NEW YORK (Reuters) - Factory activity contracted sharply in October, falling to its lowest in 26 years as the financial crisis ravaged the world’s largest economy and its trading partners around the globe.
The one bright spot in the report was that its main gauge of inflation, the prices paid measure, recorded its biggest one-month drop ever. This should let the Federal Reserve keep interest rates low to fight off what many fear will be a deep recession.
“Pretty grim. It means we’re in a recession, it’s as simple as that ... a pretty solid manufacturing recession,” said Robert Macintosh, chief economist at Eaton Vance Corp in Boston. “The question is, ‘How long or deep is it going to be?’”
The Institute for Supply Management said its index of national factory activity fell to 38.9 in October from 43.5 in September. That was well below the 50 level separating contraction from expansion, and a reading below 40 is exceptionally weak.
Economists had expected a reading of 41.5, according to the median of forecasts in a Reuters poll.

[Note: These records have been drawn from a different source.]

Task: estimate the DFT (PBEsol) result for neutral V_Zr in a sheet of ZrHfSe4 (24-atom cell) (remark: doubtful: the moment doesn't fit the electron count, so bands are partly filled on this k-mesh).
Answer: net magnetic moment of the simulation cell (spin only) 1.5 Bohr magnetons and maximum local spin moment 0.235 Bohr magnetons

Q: What does DFT (PBEsol) give for neutral V_Ga (site 1 of 2) in AlGa2ScO6 in Cm (30-atom cell) (remark: doubtful)?
A: The net magnetic moment of the simulation cell (spin only) is 2.997 Bohr magnetons and the maximum local spin moment is 0.607 Bohr magnetons.

Q: What does DFT (PBEsol) give for neutral V_As in Al2PAs in P-4m2 (32-atom cell)?
A: The net magnetic moment of the simulation cell (spin only) is 0.925 Bohr magnetons and the maximum local spin moment is 0.034 Bohr magnetons.

Q: What does PBE+D3(BJ) give for Ba_Na in Al2LiNaO4 in C2/m (1 in 4) (remark: doubtful)?
A: The net magnetic moment of the simulation cell (spin only) is 0.278 Bohr magnetons and the maximum local spin moment is 0.037 Bohr magnetons.

Q: What does DFT (r2SCAN) give for O_F in α-quartz-type beryllium difluoride (16.7% O)?
A: The net magnetic moment of the simulation cell (spin only) is 1 Bohr magnetons and the maximum local spin moment is 0.748 Bohr magnetons.

Task: estimate the DFT (PBE) result for neutral Li_As in BiLi2AsO6 in R3 (40-atom cell).
Answer: net magnetic moment of the simulation cell (spin only) 4 Bohr magnetons and maximum local spin moment 0.549 Bohr magnetons

Q: What does vdW-DF2 give for Mg substituting for Ga in InGaSe2 in P-6m2 (1 in 8) (remark: doubtful)?
A: The net magnetic moment of the simulation cell (spin only) is 0.000 Bohr magnetons and the maximum local spin moment is 0.000 Bohr magnetons.

Q: What does PBE+D3(BJ) give for Fe_Ga (next to 1 In and 3 Se) in Ga3InSe2S2 in P3m1 (1 in 12) (remark: doubtful: the moment doesn't fit the electron count, so bands are partly filled on this k-mesh)?
A: The net magnetic moment of the simulation cell (spin only) is 4.281 Bohr magnetons and the maximum local spin moment is 3.168 Bohr magnetons.

Task: estimate the DFT (LDA) result for Zn substituting for Ga in Sc2InGaO6 in R3 (1 in 4).
Answer: net magnetic moment of the simulation cell (spin only) 1 Bohr magnetons and maximum local spin moment 0.116 Bohr magnetons

Q: What does DFT (PBE) give for a neutral Pb vacancy (site 2 of 3) in Pb5S4Te in C2/m (30-atom cell)?
A: The net magnetic moment of the simulation cell (spin only) is 0.001 Bohr magnetons and the maximum local spin moment is 0.000 Bohr magnetons.

Task: estimate the DFT (PBE) result for C_N (site 2 of 6) in AlScGa4N6 in Cm (1 in 18).
Answer: net magnetic moment of the simulation cell (spin only) 1 Bohr magnetons and maximum local spin moment 0.416 Bohr magnetons

Q: What does DFT (r2SCAN) give for Cu_Mg in α-magnesium dihydride in P4_2/mnm (1 in 16)?
A: The net magnetic moment of the simulation cell (spin only) is 0.999 Bohr magnetons and the maximum local spin moment is 0.420 Bohr magnetons.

With r2SCAN, we obtain for NiP₃ on GaN(0001̄) an interface energy of 1.75 J/m2. With r2SCAN, we obtain for TiPdGe on Ge(110) an interface energy of 0.94 J/m2. Calculations on NiAs on ZnO(0001) with r2SCAN yield an interface energy of 1.30 J/m2. With r2SCAN, we obtain for YRh2 on InGaP2(001) an interface energy of -0.55 J/m2. With r2SCAN, we obtain for HfSi on Si(001), with segregated Y an interface energy of 1.27 J/m2. With r2SCAN, we obtain for Ni₂P on Si(110) an interface energy of 0.15 J/m2. Calculations on YS on c-BN(110) with r2SCAN yield an interface energy of 2.58 J/m2. With r2SCAN, we obtain for ErSi on Si(110), with interfacial B an interface energy of 1.02 J/m2. With r2SCAN, we obtain for PtSn on ZnO(101̄0) an interface energy of 1.18 J/m2. With r2SCAN, we obtain for ReSi on ZnO(0001̄) an interface energy of -1.26 J/m2. Calculations on YAu on ZnO(10-10) with r2SCAN yield an interface energy of -3.77 J/m2. With r2SCAN, we obtain for YB₂ on 4H-SiC(0001̄) an interface energy of 1.74 J/m2. Calculations on GdSi on GaAs(110) with r2SCAN yield an interface energy of -0.65 J/m2. With r2SCAN, we obtain for Zr₂Ga on GaAs(001) an interface energy of -0.13 J/m2. Calculations on La on AlGaSb₂(110) with r2SCAN yield an interface energy of -2.99 J/m2. With r2SCAN, we obtain for YSe on SiGe(001) an interface energy of 0.21 J/m2. With r2SCAN, we obtain for Au on ZnTe(110) an interface energy of 0.69 J/m2. Calculations on Lu₃Si₅ on c-BN(110) with r2SCAN yield an interface energy of 2.81 J/m2. Calculations on Rh₂Si on SiGe(110) with r2SCAN yield an interface energy of 0.40 J/m2. Calculations on TiGe₂ on ZnO(0001̄) with r2SCAN yield an interface energy of -0.59 J/m2. Calculations on Cu on Ga₂AsP(110) with r2SCAN yield an interface energy of 1.10 J/m2. With r2SCAN, we obtain for NbO on GaAs(001) an interface energy of 0.02 J/m2. With r2SCAN, we obtain for Au₂Bi on diamond(001) an interface energy of 4.73 J/m2. Calculations on HfSi on c-BN(001) with r2SCAN yield an interface energy of 2.49 J/m2.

First-principles data

Li8Po3Te (space group Pm-3m) by r²SCAN+rVV10 => hole mass (harmonic mean over directions) 0.408 m_e, energy of mixing from Li2Po and Li2Te in the Fm-3m structure 0.656 meV/atom
CdGa$_2$Se$_3$Te (space group P1, triclinic) by r²SCAN => hole mass (harmonic mean over directions) 0.345 m_e
AlInSSe$_2$ (space group Cc, monoclinic) by BEEF-vdW => hole mass (harmonic mean over directions) 0.869 m_e, shear modulus (Hill average) 15.16 GPa, Young's modulus (Hill average) 37.02 GPa, highest zone-centre vibration of the computed cell 474.2 cm⁻¹, energy of mixing from Al2SSe2 and In2SSe2 in the Cc structure 3.338 meV/atom, Poisson's ratio (Hill average) 0.221
KRbI$_2$O$_6$ (space group Pm, monoclinic) by GGA-PBEsol => hole mass (harmonic mean over directions) 0.524 m_e, highest zone-centre vibration of the computed cell 763.5 cm⁻¹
First-principles data

[r2SCAN] NiAsS [Pca21]: heat of formation = -0.39 eV/atom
First-principles data

cubic zirconium mononitride (001) surface, 6.8 Å film | DFT (PBEsol) | workfunction: 2.37 eV; vs observed: ZrN (Fm-3m): work function = 3.9 eV
cubic gallium(III) phosphide | PBEsol+D3 | theoretical band gap: 1.56 eV; vs observed: band gap = 2.24 eV (p-type)
magnesium metasilicate perovskite (001) surface, 4.8 Å film | HSE06@PBE | theoretical band gap: 5.17 eV; vs observed: bulk MgSiO3 (enstatite, Pbca): band gap = 8.8 eV (300 K, normal-incidence specular reflectance)
HfCoNiSi2 (space group C2/m), (010) surface, 3.7 Å film | r²SCAN+rVV10 | workfunction: 4.80 eV
NaCl-type lithium hydride | r²SCAN+D3(BJ)-ATM | highest Γ-point phonon frequency of the simulation cell: 1091 cm⁻¹
orthorhombic iridium monosilicide | PET-OMAD-S (machine-learned potential) | mean atomic volume: 14.0 Å^3/atom; vs observed: volume = 13.99 Å³/atom (diffraction)
BaTaSbO6 (space group P312), neutral O interstitial, 27-atom cell, from the pure elements | MACE-MPA-0 (machine-learned potential) | formation energy E_f: 1.04 eV
CrMnB8 (100) surface (space group C2/m), 8.1 Å film | r²SCAN+rVV10 | workfunction: 5.49 eV
ordered In0.5Al0.5P0.5As0.5 (11-20) surface (space group R3m), 12.2 Å film | DFT (PBEsol) | theoretical direct gap E_g,dir: 1.282 eV
rhombohedral aluminium carbide (11-20) surface (space group R-3m), 6.7 Å film | DFT (PBE) | ionization potential: 4.74 eV
Ni4AgCuIn2 (space group Pm) | DFT (r2SCAN) | DOS within ~0.4 eV of E_F: 0.588 states/eV per atom
ordered In0.5Ga0.5Te (space group P-6m2) | HSE06@PBE | theoretical band gap: 0.75 eV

On Wall Street, stocks overcame initial selling after the ISM’s data release at mid-morning to fluctuate between positive and negative territory throughout the session. Just after the 4 p.m. closing bell, the Dow Jones industrial average and the Standard & Poor’s 500 Index were slightly lower and the Nasdaq Composite Index was modestly higher.
The dollar managed to gain against the euro and yen.
Monday’s data came a day before the U.S. presidential election and added to the load of evidence indicating that whoever wins will face a monumental task in getting the economy back on track.
Other data showed U.S. construction spending fell in September, while data from around the globe showed few if any regions were immune to the pronounced economic deterioration.
The euro zone is already in a technical recession and growth will come to a virtual standstill next year, according to the European Commission, which called for coordinated European Union action to support growth.
Euro-zone manufacturing sank in October below record low levels initially estimated and may have further to fall. British factory output contracted for a sixth consecutive month.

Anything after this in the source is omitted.